_Set of tasks_
A: From the thread on parallelizing CPU-intensive DoFns, list in order all the steps given in the sentence that begins with "Basically".
B: Does the thread on parallelizing CPU-intensive DoFns agree with each statement below? Give a yes or no for each, along with the deciding words quoted exactly.
(i) The job executes the function only in map tasks.
(ii) The writer of the reply used the MultiThreadedMapper to solve a similar problem.
(iii) The content is being viewed in a plain text version.

You are viewing a plain text version of this content. The canonical link for it is here.

Posted to user@crunch.apache.org by Allan Shoup <al...@gmail.com> on 2014/09/26 03:10:48 UTC

Reliably Parallelizing CPU-Intensive DoFns

I have a very cpu-intensive DoFn which running over a relatively small
input. Running on a Hadoop cluster, the job that it is run in sometimes
executes the function in map tasks and sometimes in reduce tasks. What's
the best way to reliably increase parallelization?

One option may be to force a reduce step and control the number of
reducers. Are there any better options?

Re: Reliably Parallelizing CPU-Intensive DoFns

Posted by "Brush,Ryan" <RB...@CERNER.COM>.

There be dragons, but in years past I solved a similar problem with the MultiThreadedMapper [1], and it would be possible to do something similar in a DoFn implementation. Basically the you can read multiple inputs and farm them off to threads, then synchronize and flush after N items are processed and do a final flush to the emitter in the cleanup(…) method.

_Provided data_

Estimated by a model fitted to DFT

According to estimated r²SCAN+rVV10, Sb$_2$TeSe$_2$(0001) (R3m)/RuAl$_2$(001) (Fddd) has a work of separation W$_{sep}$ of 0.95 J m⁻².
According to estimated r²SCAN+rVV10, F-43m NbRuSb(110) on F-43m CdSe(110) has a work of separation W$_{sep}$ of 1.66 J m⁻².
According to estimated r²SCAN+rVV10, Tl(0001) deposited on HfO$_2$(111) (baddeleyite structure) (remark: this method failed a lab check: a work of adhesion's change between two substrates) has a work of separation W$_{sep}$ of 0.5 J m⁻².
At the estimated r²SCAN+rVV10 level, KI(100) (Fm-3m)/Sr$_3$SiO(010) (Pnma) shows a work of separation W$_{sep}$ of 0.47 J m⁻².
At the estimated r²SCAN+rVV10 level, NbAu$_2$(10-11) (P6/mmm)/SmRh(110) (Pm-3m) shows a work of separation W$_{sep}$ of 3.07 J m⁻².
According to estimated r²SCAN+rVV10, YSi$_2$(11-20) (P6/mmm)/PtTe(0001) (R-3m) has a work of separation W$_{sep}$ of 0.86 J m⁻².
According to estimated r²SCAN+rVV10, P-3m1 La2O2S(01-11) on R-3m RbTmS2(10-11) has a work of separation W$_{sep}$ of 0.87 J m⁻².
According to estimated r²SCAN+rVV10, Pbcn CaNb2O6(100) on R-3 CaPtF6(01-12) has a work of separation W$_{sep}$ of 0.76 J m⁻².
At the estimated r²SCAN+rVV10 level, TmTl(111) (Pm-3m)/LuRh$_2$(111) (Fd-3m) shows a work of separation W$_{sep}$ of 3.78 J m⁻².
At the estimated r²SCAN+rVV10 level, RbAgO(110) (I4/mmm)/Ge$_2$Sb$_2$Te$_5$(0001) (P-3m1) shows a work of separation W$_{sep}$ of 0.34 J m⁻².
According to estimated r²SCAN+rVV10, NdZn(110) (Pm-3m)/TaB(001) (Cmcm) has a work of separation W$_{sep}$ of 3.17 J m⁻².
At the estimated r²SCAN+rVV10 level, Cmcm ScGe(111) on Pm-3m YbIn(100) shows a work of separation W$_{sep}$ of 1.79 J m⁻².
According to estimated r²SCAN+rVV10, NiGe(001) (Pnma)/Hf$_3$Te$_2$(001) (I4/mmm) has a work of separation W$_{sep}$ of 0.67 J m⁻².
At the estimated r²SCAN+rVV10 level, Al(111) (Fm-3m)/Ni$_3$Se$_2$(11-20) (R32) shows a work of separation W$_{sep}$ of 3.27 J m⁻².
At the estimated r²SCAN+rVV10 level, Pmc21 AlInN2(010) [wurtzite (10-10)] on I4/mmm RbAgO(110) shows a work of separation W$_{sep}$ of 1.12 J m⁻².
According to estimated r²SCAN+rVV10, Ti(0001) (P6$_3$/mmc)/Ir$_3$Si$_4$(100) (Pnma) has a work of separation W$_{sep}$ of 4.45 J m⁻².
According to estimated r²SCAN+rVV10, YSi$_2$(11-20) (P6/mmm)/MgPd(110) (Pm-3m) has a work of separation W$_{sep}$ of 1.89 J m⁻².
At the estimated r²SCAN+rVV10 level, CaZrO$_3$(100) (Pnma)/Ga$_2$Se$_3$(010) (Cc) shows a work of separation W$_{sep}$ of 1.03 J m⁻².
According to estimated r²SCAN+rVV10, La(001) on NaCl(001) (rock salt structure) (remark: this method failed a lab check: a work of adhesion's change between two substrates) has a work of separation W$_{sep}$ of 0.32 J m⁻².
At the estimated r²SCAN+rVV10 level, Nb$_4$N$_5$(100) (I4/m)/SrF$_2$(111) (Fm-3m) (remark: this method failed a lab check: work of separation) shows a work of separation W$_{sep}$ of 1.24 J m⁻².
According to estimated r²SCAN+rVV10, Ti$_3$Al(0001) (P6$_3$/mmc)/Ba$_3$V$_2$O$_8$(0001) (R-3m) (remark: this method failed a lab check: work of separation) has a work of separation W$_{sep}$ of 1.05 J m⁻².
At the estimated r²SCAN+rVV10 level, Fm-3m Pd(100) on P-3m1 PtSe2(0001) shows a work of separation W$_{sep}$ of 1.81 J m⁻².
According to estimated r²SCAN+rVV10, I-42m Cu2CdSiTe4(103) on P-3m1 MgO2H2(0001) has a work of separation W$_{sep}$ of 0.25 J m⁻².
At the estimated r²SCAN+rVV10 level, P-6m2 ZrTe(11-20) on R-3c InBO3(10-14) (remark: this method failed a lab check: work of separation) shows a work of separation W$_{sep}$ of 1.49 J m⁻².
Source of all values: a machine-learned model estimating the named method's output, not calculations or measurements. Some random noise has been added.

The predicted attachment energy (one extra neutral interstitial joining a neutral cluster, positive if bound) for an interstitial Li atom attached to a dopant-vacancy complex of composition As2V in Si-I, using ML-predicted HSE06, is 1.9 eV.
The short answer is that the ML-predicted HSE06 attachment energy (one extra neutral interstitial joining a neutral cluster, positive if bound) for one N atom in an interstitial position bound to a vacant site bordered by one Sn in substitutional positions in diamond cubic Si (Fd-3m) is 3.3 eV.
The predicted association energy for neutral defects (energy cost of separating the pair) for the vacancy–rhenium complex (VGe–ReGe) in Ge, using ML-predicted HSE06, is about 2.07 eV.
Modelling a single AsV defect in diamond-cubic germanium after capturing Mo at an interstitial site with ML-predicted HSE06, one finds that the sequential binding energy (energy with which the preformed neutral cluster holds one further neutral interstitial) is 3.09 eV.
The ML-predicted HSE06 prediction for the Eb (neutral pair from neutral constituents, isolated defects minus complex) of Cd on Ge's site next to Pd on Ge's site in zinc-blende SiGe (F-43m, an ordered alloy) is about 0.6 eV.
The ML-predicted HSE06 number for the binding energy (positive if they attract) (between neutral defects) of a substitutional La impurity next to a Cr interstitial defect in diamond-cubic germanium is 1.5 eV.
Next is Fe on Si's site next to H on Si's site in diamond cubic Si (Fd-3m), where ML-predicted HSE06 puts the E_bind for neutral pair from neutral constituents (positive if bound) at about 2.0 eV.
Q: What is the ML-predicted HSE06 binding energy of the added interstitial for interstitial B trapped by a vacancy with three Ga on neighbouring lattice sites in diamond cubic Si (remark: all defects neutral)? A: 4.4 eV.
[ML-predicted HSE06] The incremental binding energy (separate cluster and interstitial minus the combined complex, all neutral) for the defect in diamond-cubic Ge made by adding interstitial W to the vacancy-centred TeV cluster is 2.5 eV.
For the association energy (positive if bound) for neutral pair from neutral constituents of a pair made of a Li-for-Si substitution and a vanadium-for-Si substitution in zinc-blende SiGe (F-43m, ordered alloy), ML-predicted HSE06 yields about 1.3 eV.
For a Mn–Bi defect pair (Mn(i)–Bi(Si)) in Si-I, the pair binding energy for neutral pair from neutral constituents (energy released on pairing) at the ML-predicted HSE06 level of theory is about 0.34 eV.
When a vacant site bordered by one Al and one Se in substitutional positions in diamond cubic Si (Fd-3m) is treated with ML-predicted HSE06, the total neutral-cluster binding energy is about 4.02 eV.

_Exercise responses_
A:
- Read multiple inputs
- Farm them off to threads
- Synchronize and flush after N items are processed
- Do a final flush to the emitter in the cleanup(…) method

B:
(i) No: "sometimes in reduce tasks"
(ii) Yes: "I solved a similar problem with the MultiThreadedMapper"
(iii) Yes: "You are viewing a plain text version of this content."